### TASK STATEMENT
In the worksheet on court expansion and the juvenile center below, find the run of short statements that starts with "No open meetings" and finishes with "not guaranteed", and list all of them in order, quoting each in full.

NTF WORKSHEET: PRESENTATION to PUBLIC BUILDING COMMISSION

NTF worksheet: douglascounty101. doc. 1-19.
NEBRASKA TAXPAYERS FOR FREEDOM WORKSHEET:
PRESENTATION TO PUBLIC BUILDING COMMISSION ON COURT EXPANSION, JUVENILE CENTER: Jan. 24, 2019.

Good morning. My name is Doug Kagan, representing NE Taxpayers for Freedom. Our taxpayer group strongly urges the commission to vote NO on issuing revenue bonds to expand the courthouse or juvenile center. The county has not yet tabulated and revealed the cost of renovating the MUD building or decided definitely on the site for a new juvenile center. No open meetings or open records from the beginning until recently. Awarding of no-bid contracts. Potential conflicts of interest between duties of elected officials and their duties as directors of the non-profit management. Lack of documentation for work approved. No serious consideration of alternative sites. Promised private funding not guaranteed. We believe that commissioners purposefully and intentionally created a convoluted, confusing non-profit mechanism to avoid public transparency.

### EXCERPTED DATA
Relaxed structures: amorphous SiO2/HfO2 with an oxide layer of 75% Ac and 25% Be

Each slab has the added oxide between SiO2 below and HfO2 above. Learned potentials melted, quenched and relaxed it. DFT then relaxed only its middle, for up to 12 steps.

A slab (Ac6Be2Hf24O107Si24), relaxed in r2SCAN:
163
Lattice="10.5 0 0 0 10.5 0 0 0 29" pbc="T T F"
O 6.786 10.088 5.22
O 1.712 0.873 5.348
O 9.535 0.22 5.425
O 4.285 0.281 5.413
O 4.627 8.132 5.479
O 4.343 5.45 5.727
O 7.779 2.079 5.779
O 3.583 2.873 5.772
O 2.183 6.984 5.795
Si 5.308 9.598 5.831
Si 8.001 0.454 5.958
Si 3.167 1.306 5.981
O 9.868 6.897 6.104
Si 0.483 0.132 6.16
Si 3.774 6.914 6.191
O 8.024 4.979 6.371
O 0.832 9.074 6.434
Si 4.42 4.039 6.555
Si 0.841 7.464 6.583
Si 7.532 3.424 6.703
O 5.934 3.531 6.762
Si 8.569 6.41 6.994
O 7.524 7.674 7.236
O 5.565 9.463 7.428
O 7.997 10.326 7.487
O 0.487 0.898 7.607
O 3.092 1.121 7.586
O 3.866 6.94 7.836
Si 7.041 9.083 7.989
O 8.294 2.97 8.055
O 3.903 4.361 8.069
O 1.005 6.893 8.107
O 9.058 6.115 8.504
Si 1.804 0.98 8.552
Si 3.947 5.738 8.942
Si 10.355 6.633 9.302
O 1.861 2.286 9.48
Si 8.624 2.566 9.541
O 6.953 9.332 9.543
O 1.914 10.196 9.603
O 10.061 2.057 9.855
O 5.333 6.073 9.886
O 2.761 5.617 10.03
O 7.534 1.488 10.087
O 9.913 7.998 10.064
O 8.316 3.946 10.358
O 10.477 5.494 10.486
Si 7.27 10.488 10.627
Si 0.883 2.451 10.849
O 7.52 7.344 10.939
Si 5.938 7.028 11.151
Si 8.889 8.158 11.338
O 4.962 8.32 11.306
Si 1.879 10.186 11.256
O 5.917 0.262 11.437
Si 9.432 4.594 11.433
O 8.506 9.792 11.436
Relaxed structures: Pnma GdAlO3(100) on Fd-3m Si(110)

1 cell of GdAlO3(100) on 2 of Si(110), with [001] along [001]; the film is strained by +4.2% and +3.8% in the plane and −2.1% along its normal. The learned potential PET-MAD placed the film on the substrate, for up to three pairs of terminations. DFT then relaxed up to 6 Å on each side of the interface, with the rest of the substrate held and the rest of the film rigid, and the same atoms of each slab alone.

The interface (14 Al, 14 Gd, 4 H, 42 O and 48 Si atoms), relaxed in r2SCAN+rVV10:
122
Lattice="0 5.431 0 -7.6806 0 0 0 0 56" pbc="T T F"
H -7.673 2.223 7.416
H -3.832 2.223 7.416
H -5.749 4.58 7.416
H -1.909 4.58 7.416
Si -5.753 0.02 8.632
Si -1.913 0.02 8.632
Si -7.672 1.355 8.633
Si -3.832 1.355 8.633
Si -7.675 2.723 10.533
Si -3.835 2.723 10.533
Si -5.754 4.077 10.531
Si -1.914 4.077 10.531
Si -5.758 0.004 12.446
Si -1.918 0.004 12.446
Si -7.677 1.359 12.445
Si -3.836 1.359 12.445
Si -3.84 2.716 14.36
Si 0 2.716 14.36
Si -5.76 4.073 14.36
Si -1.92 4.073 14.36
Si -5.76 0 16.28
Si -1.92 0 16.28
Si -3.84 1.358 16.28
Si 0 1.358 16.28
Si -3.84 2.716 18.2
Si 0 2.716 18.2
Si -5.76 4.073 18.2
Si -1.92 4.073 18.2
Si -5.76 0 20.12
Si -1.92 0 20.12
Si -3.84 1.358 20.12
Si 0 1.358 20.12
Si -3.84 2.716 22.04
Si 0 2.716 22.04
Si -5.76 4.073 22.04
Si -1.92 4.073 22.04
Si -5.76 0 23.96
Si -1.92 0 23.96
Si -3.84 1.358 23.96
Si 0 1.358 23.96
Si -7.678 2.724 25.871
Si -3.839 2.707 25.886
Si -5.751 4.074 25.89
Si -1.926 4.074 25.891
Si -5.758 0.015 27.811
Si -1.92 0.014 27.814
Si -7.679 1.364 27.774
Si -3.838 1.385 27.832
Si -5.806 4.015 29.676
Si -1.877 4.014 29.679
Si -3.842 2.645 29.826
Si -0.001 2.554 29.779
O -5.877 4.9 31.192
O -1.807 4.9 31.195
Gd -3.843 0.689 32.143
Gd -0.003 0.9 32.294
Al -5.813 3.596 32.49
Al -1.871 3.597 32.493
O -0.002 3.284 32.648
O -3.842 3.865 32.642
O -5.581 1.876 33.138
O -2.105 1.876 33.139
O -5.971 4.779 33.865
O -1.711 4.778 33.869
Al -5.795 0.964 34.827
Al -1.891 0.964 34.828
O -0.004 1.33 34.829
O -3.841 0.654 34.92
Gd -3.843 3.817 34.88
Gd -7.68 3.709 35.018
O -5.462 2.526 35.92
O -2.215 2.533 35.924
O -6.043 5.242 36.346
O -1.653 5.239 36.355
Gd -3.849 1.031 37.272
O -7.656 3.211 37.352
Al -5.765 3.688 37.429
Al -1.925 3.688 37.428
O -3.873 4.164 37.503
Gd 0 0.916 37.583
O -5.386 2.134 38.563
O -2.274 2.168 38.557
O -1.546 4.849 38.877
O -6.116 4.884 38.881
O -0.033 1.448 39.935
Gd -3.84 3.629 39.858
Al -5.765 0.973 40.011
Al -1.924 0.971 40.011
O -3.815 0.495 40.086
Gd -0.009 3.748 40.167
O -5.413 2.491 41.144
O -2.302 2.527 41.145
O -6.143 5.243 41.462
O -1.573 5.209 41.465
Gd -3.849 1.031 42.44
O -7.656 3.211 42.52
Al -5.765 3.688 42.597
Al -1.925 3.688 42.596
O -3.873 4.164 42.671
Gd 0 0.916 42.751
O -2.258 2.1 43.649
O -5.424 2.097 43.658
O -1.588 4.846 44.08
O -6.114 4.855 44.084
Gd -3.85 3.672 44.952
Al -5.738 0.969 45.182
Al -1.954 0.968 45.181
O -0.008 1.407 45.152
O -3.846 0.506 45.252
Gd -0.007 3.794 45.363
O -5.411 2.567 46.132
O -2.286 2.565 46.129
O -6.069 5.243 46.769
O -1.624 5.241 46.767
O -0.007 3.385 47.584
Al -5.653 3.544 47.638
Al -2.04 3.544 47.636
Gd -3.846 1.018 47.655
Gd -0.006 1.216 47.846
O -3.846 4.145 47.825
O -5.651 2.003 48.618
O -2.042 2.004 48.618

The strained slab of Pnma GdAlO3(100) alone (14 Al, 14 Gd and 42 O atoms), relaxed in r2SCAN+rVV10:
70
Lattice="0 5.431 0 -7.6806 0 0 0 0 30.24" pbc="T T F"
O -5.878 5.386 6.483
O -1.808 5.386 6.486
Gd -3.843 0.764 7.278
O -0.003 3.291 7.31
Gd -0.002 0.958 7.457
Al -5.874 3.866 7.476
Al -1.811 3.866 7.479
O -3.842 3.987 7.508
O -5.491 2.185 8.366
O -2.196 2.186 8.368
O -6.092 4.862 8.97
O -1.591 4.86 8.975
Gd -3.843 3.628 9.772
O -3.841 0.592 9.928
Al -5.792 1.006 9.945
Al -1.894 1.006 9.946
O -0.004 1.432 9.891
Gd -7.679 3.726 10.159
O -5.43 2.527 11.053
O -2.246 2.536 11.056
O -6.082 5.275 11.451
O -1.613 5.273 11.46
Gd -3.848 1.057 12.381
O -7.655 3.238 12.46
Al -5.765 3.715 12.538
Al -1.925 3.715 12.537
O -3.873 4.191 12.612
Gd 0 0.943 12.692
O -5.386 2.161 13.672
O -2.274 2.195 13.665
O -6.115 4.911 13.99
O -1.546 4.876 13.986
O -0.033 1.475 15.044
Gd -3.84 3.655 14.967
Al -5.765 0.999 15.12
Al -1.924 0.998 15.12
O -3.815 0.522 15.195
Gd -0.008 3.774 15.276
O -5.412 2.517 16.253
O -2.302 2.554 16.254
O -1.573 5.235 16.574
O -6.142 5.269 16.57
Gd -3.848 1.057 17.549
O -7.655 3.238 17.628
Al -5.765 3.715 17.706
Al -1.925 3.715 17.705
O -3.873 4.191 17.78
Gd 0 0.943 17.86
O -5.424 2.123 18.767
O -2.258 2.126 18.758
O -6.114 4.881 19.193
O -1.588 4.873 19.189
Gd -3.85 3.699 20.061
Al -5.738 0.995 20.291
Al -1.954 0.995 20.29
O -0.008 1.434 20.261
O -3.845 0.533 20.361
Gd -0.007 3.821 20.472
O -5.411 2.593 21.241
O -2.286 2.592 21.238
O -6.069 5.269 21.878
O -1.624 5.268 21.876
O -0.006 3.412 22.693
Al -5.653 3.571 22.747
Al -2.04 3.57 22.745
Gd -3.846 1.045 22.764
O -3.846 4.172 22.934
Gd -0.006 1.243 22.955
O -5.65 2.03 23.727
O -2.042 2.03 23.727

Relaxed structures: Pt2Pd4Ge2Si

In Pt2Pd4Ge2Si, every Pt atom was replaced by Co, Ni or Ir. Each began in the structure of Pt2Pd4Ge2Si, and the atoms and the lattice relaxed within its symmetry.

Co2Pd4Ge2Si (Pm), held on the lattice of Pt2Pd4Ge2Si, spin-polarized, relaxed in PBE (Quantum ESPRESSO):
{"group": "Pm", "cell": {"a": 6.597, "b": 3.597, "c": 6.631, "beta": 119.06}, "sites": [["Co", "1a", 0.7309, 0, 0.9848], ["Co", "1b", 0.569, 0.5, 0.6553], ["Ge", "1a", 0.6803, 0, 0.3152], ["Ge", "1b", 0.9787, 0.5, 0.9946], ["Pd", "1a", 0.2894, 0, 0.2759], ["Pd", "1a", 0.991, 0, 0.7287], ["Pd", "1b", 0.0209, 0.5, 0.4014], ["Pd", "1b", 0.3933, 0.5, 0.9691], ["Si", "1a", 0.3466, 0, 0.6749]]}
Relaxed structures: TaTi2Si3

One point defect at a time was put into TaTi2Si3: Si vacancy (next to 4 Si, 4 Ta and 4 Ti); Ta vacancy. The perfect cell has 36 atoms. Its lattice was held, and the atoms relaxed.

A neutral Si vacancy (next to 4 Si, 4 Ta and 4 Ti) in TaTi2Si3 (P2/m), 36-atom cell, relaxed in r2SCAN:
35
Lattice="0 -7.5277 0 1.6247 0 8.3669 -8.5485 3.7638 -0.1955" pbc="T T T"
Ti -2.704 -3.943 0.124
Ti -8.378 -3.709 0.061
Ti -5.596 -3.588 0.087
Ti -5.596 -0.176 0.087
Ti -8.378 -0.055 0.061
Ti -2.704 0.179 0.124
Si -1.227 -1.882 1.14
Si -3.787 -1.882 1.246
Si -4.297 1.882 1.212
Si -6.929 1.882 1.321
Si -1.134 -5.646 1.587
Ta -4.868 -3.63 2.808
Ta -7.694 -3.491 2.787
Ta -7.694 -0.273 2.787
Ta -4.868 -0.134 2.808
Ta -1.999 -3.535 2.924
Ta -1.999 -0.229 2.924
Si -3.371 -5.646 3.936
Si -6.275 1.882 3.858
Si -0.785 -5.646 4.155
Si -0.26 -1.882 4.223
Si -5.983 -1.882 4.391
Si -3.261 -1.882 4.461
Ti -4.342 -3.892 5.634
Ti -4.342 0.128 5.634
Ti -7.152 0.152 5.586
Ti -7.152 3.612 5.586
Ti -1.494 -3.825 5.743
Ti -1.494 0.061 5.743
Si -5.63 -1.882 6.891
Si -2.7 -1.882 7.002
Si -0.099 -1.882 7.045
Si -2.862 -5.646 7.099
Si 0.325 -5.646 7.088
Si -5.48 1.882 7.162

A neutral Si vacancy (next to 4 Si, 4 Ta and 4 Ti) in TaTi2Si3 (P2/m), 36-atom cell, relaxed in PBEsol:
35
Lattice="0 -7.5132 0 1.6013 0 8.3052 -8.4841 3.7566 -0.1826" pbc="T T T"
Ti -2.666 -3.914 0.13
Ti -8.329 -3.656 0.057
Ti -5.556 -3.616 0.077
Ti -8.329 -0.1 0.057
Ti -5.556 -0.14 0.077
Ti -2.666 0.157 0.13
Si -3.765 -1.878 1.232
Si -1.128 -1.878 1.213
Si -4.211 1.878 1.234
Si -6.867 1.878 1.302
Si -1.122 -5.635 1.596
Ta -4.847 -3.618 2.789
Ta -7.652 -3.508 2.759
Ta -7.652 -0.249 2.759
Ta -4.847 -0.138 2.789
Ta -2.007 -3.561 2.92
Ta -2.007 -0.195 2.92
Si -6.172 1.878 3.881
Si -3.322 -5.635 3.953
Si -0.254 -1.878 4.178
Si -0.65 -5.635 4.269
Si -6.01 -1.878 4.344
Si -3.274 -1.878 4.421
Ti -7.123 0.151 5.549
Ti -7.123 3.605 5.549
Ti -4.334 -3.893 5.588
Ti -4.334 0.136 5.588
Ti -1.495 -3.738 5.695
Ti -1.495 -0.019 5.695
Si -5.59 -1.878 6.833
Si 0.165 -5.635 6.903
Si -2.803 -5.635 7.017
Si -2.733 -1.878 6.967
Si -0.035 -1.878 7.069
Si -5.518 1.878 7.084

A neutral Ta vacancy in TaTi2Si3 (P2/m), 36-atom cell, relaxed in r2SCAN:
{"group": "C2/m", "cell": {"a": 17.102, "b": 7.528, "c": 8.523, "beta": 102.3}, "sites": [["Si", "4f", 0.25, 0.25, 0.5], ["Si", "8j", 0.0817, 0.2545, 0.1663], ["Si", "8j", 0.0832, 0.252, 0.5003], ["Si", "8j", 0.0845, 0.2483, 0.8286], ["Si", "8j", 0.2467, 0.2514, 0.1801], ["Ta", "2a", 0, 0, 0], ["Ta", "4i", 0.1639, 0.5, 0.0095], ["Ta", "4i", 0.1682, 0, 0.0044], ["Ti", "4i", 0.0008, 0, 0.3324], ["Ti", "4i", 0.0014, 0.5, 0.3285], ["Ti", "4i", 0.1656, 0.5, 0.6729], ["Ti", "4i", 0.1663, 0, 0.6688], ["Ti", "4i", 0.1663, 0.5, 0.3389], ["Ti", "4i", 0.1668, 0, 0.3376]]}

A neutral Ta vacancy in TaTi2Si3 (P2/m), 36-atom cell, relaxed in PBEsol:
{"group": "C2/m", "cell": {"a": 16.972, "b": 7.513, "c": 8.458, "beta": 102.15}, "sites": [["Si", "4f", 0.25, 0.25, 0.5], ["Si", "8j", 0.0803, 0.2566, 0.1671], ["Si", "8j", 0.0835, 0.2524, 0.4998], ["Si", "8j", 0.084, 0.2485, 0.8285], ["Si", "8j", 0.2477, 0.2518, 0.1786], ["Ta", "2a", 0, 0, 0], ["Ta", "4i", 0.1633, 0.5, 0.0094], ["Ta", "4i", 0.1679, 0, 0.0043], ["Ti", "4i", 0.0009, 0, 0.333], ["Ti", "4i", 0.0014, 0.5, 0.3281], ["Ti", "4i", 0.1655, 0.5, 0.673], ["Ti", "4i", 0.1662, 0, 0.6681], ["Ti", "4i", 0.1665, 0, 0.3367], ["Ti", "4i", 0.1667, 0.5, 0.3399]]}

### ANSWER TO THIS EXERCISE
- "No open meetings or open records from the beginning until recently."
- "Awarding of no-bid contracts."
- "Potential conflicts of interest between duties of elected officials and their duties as directors of the non-profit management."
- "Lack of documentation for work approved."
- "No serious consideration of alternative sites."
- "Promised private funding not guaranteed."